Pull request overview
This PR updates the GroupQueryAttention fusion optimizer pass to recognize standard (ONNX-domain) RotaryEmbedding nodes when extracting the cos_cache/sin_cache inputs needed to fuse rotary embedding into the com.microsoft.GroupQueryAttention node.
Changes:
- Adds a helper to retrieve
cos_cache/sin_cacheNodeArgs for bothcom.microsoft.RotaryEmbeddingand ONNX-domainRotaryEmbedding(different input ordering). - Updates the fusion pattern-matching logic to use that helper and to require that rotary cache inputs were successfully identified before fusing.
|
cc @tianleiwu |
tianleiwu
left a comment
There was a problem hiding this comment.
Summary
The change extends GroupQueryAttentionFusion to also match the standard ONNX-domain RotaryEmbedding (X, cos_cache, sin_cache, position_ids) in addition to com.microsoft.RotaryEmbedding, plumbing position_ids through to GQA input 9 and setting the input-arg-count. The approach is sound:
- Requiring
position_idsto be present for the ONNX-domain path (and bailing otherwise) correctly avoids the 3D per-batch cos/sin cache form that GQA's 2D rotary cache validation cannot consume. - The
position_ids_arg_mismatchguard and the addedcos_cache_arg == nullptr || sin_cache_arg == nullptrchecks make the fusion safely skip ambiguous/mixed cases. MutableInputArgsCount()[9]is in-bounds because the GQA schema declares formal inputs up to index 11, soUpdateInputArgCount()sizes the vector accordingly.- Both the fused (with position_ids) and non-fused (omitted position_ids) cases are covered by new tests.
Main concern
Rotary interleaved / rotary_embedding_dim attributes are not validated or propagated. GQA's do_rotary path runs non-interleaved, full-width RoPE (rotary_interleaved defaults to 0 and the fusion never sets it).

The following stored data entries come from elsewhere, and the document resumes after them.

First-principles data

vdW-DF2 gives CaPtAs (110) (Pmc2_1) (11.7 Å thick layer) a calculated bandgap of 0.2 eV. As measured, bulk CaPtAs (I41md) has a band gap of 0 eV (a metal, no gap).

DD-r2SCANH predicts that Ca_Mg in rock-salt magnesium selenide (substitution level 1/27) has a calculated max. energy gap near E_F of 3.531 eV and a calculated energy gap between occupied and unoccupied states of 3.531 eV. Measurements on undoped MgSe (zinc blende, F-43m) find a band gap of 4.05 eV (300 K).

HSE06 gives neutral V_Ca in CaB2SnO6 (R-3) (40-site supercell) a calculated max. energy gap near E_F of 5.018 eV, a calculated energy gap between occupied and unoccupied states of 0.000 eV, a net spin magnetization integrated over the cell of 2 μ_B and a max. atomic spin moment m_s of 0.151 μ_B.

r2SCAN predicts that Y2RhZn6 (P-3m1) has a density of states within about 0.2 eV of the Fermi energy of 0.554 states/eV per atom.

HSE06 predicts that a neutral P vacancy (site 2 of 4) in Cu4BiP10 (R3m) (30-atom cell) has a density of states within about 0.4 eV of the Fermi energy of 0.181 states/eV per atom.

MGGAC gives CsCo2P2 (100) (I4/mmm) (5.5 Å thick layer) (remark: doubtful) a density of states within about 0.2 eV of the Fermi energy of 0.871 states/eV per atom.

optB88-vdW predicts that Sn_Li (site 1 of 3) in Li7TaO6 (R3) (substitution level 1/14) has a net spin magnetization integrated over the cell of 1 μ_B and a max. atomic spin moment m_s of 0.296 μ_B.

PET-OMat-S (machine-learned potential) predicts that neutral C_i in Mg2Rh2Si (P4/mbm) (relative to the pure elements, supercell of 40 atoms) has a formation enthalpy of 2.0 eV.

r2SCAN predicts that neutral Mo_W in WMo3N2 (P-4m2) (relative to the pure elements, supercell of 24 atoms) has a formation enthalpy of -0.4 eV.

HSE06 gives Ru2NiCuAl4 (100) (I4mm) (10.0 Å thick layer) a calculated bandgap of 0.0 eV.

r2SCAN predicts that Cu_Ir in Ti6IrBi (Pm-3) (substitution level 1/4) has a unit-cell edge length a of 5.137 Å, a mean distance between the dopant and its 12 nearest neighbours of 2.882 Å and a volumetric strain based on volume per atom of 0.200 %.

HSE03 predicts that Pd5Cu3 (Cmmm) has a density of states within about 0.4 eV of the Fermi energy of 0.558 states/eV per atom.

When CaAl₂B₂₈ (space group P1) is calculated with r²SCAN, the volume is 8 Å³ per atom.
When Y₅S₆ (space group C2/m) is calculated with r²SCAN, the volume is 23 Å³ per atom.
We ran r²SCAN on Ti₂Nb₂VB₆ (space group Cmmm) and found that its volume is 10 Å³ per atom.
We ran r²SCAN+rVV10 on RbKAl₂Cl₈ (space group R-3) and found that its volume is 29 Å³ per atom.
When RbInHfF₆ (space group P-31c) is calculated with r²SCAN, the volume is 18 Å³ per atom.
We ran r²SCAN+rVV10 on C10H14N4S2 (space group P21/c) and found that its volume is 10 Å³ per atom.
We ran r²SCAN on Ag₃CuSb₃Se₈ (space group R-3m) and found that its volume is 24 Å³ per atom.
When Sr₃Ga₂Ge₃ (space group Cmcm) is calculated with r²SCAN, the volume is 25 Å³ per atom.
When Lu₄PdGa₁₂ (space group Im-3m) is calculated with r²SCAN, the volume is 18 Å³ per atom.
When Th2Zn17-type Y₂Fe₁₇ is calculated with r²SCAN, the volume is 14 Å³ per atom.
When C12H20Cl2N2OPt (space group P-1) is calculated with r²SCAN+rVV10, the volume is 9 Å³ per atom.
When KCuSbBr₆ (space group C2) is calculated with r²SCAN+U+rVV10, the volume is 33 Å³ per atom.
When InGaI2 (space group R-3m) is calculated with r²SCAN+rVV10, the volume is 37 Å³ per atom.
We ran r²SCAN on Sc₂NbCo₅Si₂ (space group P4/mbm) and found that its volume is 14 Å³ per atom.
We ran r²SCAN on Ni₅Pd₁₂Pt (space group C2/m) and found that its volume is 14 Å³ per atom.
We ran r²SCAN on BaAg₅Cd (space group I-4m2) and found that its volume is 22 Å³ per atom.
We ran r²SCAN+rVV10 on K₄AgPu₃S₈ (space group C2/m) and found that its volume is 26 Å³ per atom.
When Rb₂AgCuF₆ (space group Fm-3m) is calculated with r²SCAN, the volume is 15 Å³ per atom.
We ran r²SCAN on TiCrSi₄ (space group P2) and found that its volume is 13 Å³ per atom.
We ran r²SCAN on MgGaRhO₄ (space group Imma) and found that its volume is 10 Å³ per atom.
We ran r²SCAN on Eu2Ir3Ga9 (space group Cmcm) and found that its volume is 17 Å³ per atom.
We ran r²SCAN+rVV10 on BaCaLa₂Te₄ (space group P2/m) and found that its volume is 35 Å³ per atom.
When Gd(HSO₄)₃ (space group P6₃) is calculated with r²SCAN, the volume is 11 Å³ per atom.
We ran r²SCAN on Sr₂IrPd₃Sb₄ (space group P-4m2) and found that its volume is 23 Å³ per atom.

Calculated properties

diamond cubic silicon, point defect Irᵢ, charge 0, spin 1/2, about Cs symmetry, nucleus: Si with 4 Si at 2.35 to 2.37 Å, 3.8 Å from the atom with the most spin, mean of 2 alike | r2SCAN on HSE06 geometries | Voronoi spin population of the atom: 0.017 electrons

## trigonal As2 Mg4 O9 (space group P-3c1)
HSE06 hybrid DFT results
net magnetic moment μ: 0.00 μ_B/atom

## tetragonal Ca1 La2 Sb2 (110) surface (space group P4/mbm)
r²SCAN+rVV10 results
γ_surf: 0.98 J m⁻²

## LuFe4B (space group P6/mmm), (11-23) surface
r2SCAN meta-GGA results
γ_surf: 2.47 J m⁻²

## monoclinic Ba1 O3 Si1 (space group C2/c)
r²SCAN with the gap of HSE06, with independent particles results
imaginary refractive index k of the film at 193 nm: 0.00
refractive index n of the film at 193 nm: 1.85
yttrium-doped wurtzite AlN, 25% of cation sites, column-ordered along the c direction, stress-free, Al36Y12N48 cell, uniform polarization reversal through the layered hexagonal structure | r2SCAN+rVV10 | switched charge density along c divided by two (P_s) 112.4 μC/cm2 | mean anion displacement relative to the cations 1.120 angstrom | path-averaged Z* per anion -2.99 e
m-HfO₂, Sn_Hf-Vac_O complex, charge +1, spin 1/2, on the O site with 3 Hf at a mean 2.08 Å, about C1 symmetry, nucleus: Sn with 6 O at 2.07 to 2.33 Å, part of the defect and with the most spin | PBEsol on HSE06 geometries (remark: this charge is never the stable one) | N↑ − N↓ in the atom's Voronoi cell 0.360 electrons
gas-phase reaction Si(CH3)3(N(CH3)2) → SiH(CH3)3 + CH3NCH2 | r2SCAN+rVV10//PBE0-D3(BJ) (remark: not checked against measurements) | 298 K enthalpy of reaction 152.3 kJ/mol
Ni adatom on freestanding pristine 1H-WSe₂ monolayer, biaxially stretched by 4%, at the transition state for passing through | r2SCAN+rVV10 | ΔE_def(sheet) 1.73 eV
silylation channel of the gas-phase WF₆ + Si₂Cl₆ reaction leading to W(SiCl₃)F₅ + SiCl₃F | ωB97M-V//ωB97X-D3(BJ) (remark: not checked against measurements) | H(products) − H(reactants) at 298 K 19.0 kJ/mol | Gibbs free energy of reaction at 100 °C and 1 bar 7.4 kJ/mol | Gibbs free energy of reaction at 200 °C and 1 bar 4.4 kJ/mol | Gibbs free energy of reaction at 300 °C and 1 bar 1.6 kJ/mol | Gibbs free energy of reaction at 400 °C and 1 bar -1.3 kJ/mol
ligand-exchange pathway from MoBr₄ + Si₂H₆ to MoHBr₃ + SiH₃SiH₂Br in the gas phase | PW6B95-D3(BJ)//ωB97X-D3(BJ) (remark: not checked against measurements) | activation enthalpy at 298 K relative to the separated reactants on the triplet surface 79.8 kJ/mol
bare Mo(110), reaction C4H7O* + H2O → butanal + OH* at a full inhibitor layer of butanal (bound by butanal → C4H7O* + ½ H2; 5.9 per nm²), 1.54 nm² cell | r2SCAN+rVV10 (remark: the reference surface relaxed to a lower form) | Bader partial charge on the reacting C atom in the transition-state structure -0.19 e | Bader partial charge on the reacting H atom in the transition-state structure 0.48 e
methylated amorphous SiO₂ with 2.8 Si-CH₃/nm² and 1.4 OH/nm² (model of SiOCH), reaction PH2(tBu) → C4H10P* + H* (by P-H scission, with the H going to the surface's O, opening one of the surface's Si-O bonds; PH2(tBu) = (tert-butyl)phosphine), 1.45 nm² cell | r2SCAN+rVV10 (remark: this method missed its lab check on barriers; one patch of a glass that a learned potential made; the slab may have a lower form) | E_TS − E_IS, with the adsorbed state as initial state (IS) 2.98 eV | energy of the transition state with respect to the separated reactants 2.32 eV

crystal	space group	case	method	remark	substitutional energy [eV]
HfRuCoAl	F-43m, no. 216	Zn replacing Al, 1/8 substitution	MS-PBEl	doubtful: it includes the strain energy of another functional's geometry	1.6
Co2AlSi2	P-3m1	Zr substituting for Al, 1 in 9	r²SCAN	-	1.1
EuBrI	Pnma	Cl substituting for Br, 1 in 8	r²SCAN	-	-0.5
In₃B₂As₄Sb	P1, no. 1	Ge replacing As (site 2 of 4), 1/16 substitution	HSE06	doubtful: it includes the strain energy of another functional's geometry	1.4
Ga₇Te₁₀	R32, no. 155	Au replacing Te (site 2 of 5), 1/20 substitution	HSE06	doubtful: it includes the strain energy of another functional's geometry	1.5
ZnTe	P6422	Ge substituting for Zn, 1 in 12	SevenNet-0+D3(BJ) (machine-learned potential)	doubtful	0.4
TaCoNiAl	F-43m	Nb substituting for Ta, 1 in 8	PET-OMat-S (machine-learned potential)	-	0.2
BaZnSe2	P42/m	In substituting for Zn, 1 in 8	SevenNet-0 (machine-learned potential)	-	0.4
Sr₂AuZn₃	Fmmm, no. 69	Cd replacing Zn (site 2 of 2), 1/18 substitution	r²SCAN+D3(BJ)-ATM	-	0.0
Hf5Si4	P41212	Sb substituting for Si (site 1 of 2), 1 in 16	HSE06	doubtful: it includes the strain energy of another functional's geometry	1.1
W₃MoS₇Te	P3m1, no. 156	Bi replacing Te, 1/4 substitution	r²SCAN+rVV10	-	1.4
Ag₆InSn	P-6m2, no. 187	Bi replacing Sn, 1/6 substitution	r²SCAN+SOC	doubtful: it includes the strain energy of another functional's geometry	0.4
Zr₄NiCu	I422, no. 97	Hf replacing Zr, 1/16 substitution	r²SCAN	-	0.0
Cd₄GeSe₆	Cc, no. 9	Ga replacing Cd (site 2 of 4), 1/16 substitution	r²SCAN+D3(BJ)	doubtful: it includes the strain energy of another functional's geometry	1.1
theta-CuGa₂	-	Ni replacing Cu, 1/8 substitution	LDA	doubtful: it includes the strain energy of another functional's geometry	-0.8
Ba2V3O9	P21	Mo substituting for V (site 2 of 3), 1 in 6	r²SCAN	doubtful	1.8
PtPd₅	P-6m2, no. 187	Cd replacing Pd (site 2 of 3), 1/45 substitution	r²SCAN+rVV10	doubtful: it includes the strain energy of another functional's geometry	-1.3
β-ZrSi	-	Zn replacing Si, 1/12 substitution	AM05	doubtful: it includes the strain energy of another functional's geometry	1.1
Cs₂PtP₂	C2/c, no. 15	Se replacing P, 1/12 substitution	PBEsol	-	-0.1
FeVO₄	Pnc2, no. 30	Pb replacing Fe, 1/4 substitution	r²SCAN	not the ground state	2.1
Sr2Pd4Zn5	Fmmm	Mg substituting for Zn (site 3 of 3), 1 in 15	r²SCAN+rVV10	-	0.4
A15 V₃Co	-	Fe replacing vanadium, 1/24 substitution	r²SCAN	-	0.9
greenockite (CdS)	-	Ir replacing Cd, 1/18 substitution	PBEsol	-	3.6
TiW₂	Fd-3m, no. 227	Hf replacing Ti, 1/8 substitution	r²SCAN	-	-0.6
Ba₄PdP₂	I-42d, no. 122	Cu replacing Pd, 1/4 substitution	HSE06	doubtful: it includes the strain energy of another functional's geometry	1.7
LaAuGe	P-6m2, no. 187	In replacing Ge, 1/12 substitution	vdW-DF-cx	doubtful: it includes the strain energy of another functional's geometry	0.6
Y₂CSe	P6₃/mmc, no. 194	Sb replacing Se, 1/8 substitution	rev-vdW-DF2	doubtful: it includes the strain energy of another functional's geometry	3.0
CaBi₂O₄	C2/m, no. 12	Mg replacing Bi, 1/8 substitution	PBEsol	-	-0.8
VSiTe	P4/nmm, no. 129	I replacing Te, 1/8 substitution	rVV10	-	-0.1
W₃SnS₄Se₄	Pm, no. 6	P replacing S (site 1 of 4), 1/8 substitution	r²SCAN	doubtful: it includes the strain energy of another functional's geometry	1.6
rhombohedral perovskite LaCuO₃	-	Y replacing La, 1/8 substitution	PET-OMAD-S (machine-learned potential)	-	-2.5
TiRuIrSn	I-4m2, no. 119	Bi replacing Sn, 1/8 substitution	AM05	doubtful: it includes the strain energy of another functional's geometry	1.7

A standard ONNX RotaryEmbedding with interleaved=1, or a partial-rotary node with rotary_embedding_dim > 0 (and a correspondingly narrower cos/sin cache), is silently fused into a GQA that applies a different rotation — producing incorrect results with no error. Since this PR specifically targets a standard-ONNX export path where interleaved RoPE is common, the fusion should either verify interleaved == 0 and rotary_embedding_dim == 0 (full rotary) before matching, or propagate interleaved to GQA's rotary_interleaved. Inline comment below. (Note: the pre-existing com.microsoft.RotaryEmbedding path has the same latent gap.)
Minor
- Only
position_idsis checked for consistency between the two rotary nodes;cos_cache/sin_cacheare taken from whichever rotary node is visited first without verifying the second uses the same caches. In practice Q/K share caches, but an explicit equality guard (mirroring theposition_ids_arg_mismatchcheck) would make the fusion robust to malformed graphs.
tianleiwu
left a comment
There was a problem hiding this comment.
Thanks for updating the ONNX-domain RotaryEmbedding handling and adding the targeted fusion tests. I found one remaining correctness issue around explicit 2D position_ids: the fused GQA path can use different prompt-time position semantics than ONNX RotaryEmbedding, so I am requesting changes for that case.
| cos_cache_arg, | ||
| sin_cache_arg}; | ||
| if (position_ids_arg != nullptr) { | ||
| gqa_input_defs.push_back(position_ids_arg); |
There was a problem hiding this comment.
This forwards ONNX RotaryEmbedding position_ids into GQA, but GQA does not preserve the same prompt-time semantics. ONNX RotaryEmbedding treats a provided position_ids input as a full (batch_size, sequence_length) tensor and reads every token position. In the fused GQA path, prompt handling uses base-offset semantics: the CPU path sets position_ids_format = !parameters.is_first_prompt ? 1 : 0, and the CUDA paths similarly route through GQA rotary helpers instead of the ONNX op. So for first-prompt/prefill cases with non-contiguous or per-batch custom 2D positions, this fusion can silently rotate Q/K with different positions than the original ONNX nodes.
Can we either skip ONNX-domain fusion unless the position_ids are known to be contiguous/base-offset compatible, or update GQA RoPE to consume the full 2D position_ids tensor for prompt cases before enabling this rewrite?
There was a problem hiding this comment.
disabled the GQA fusion for ONNX-domain RotaryEmbedding for now
Description
Mobius exports standard ONNX rotary embedding op. Adding support for this.
Motivation and Context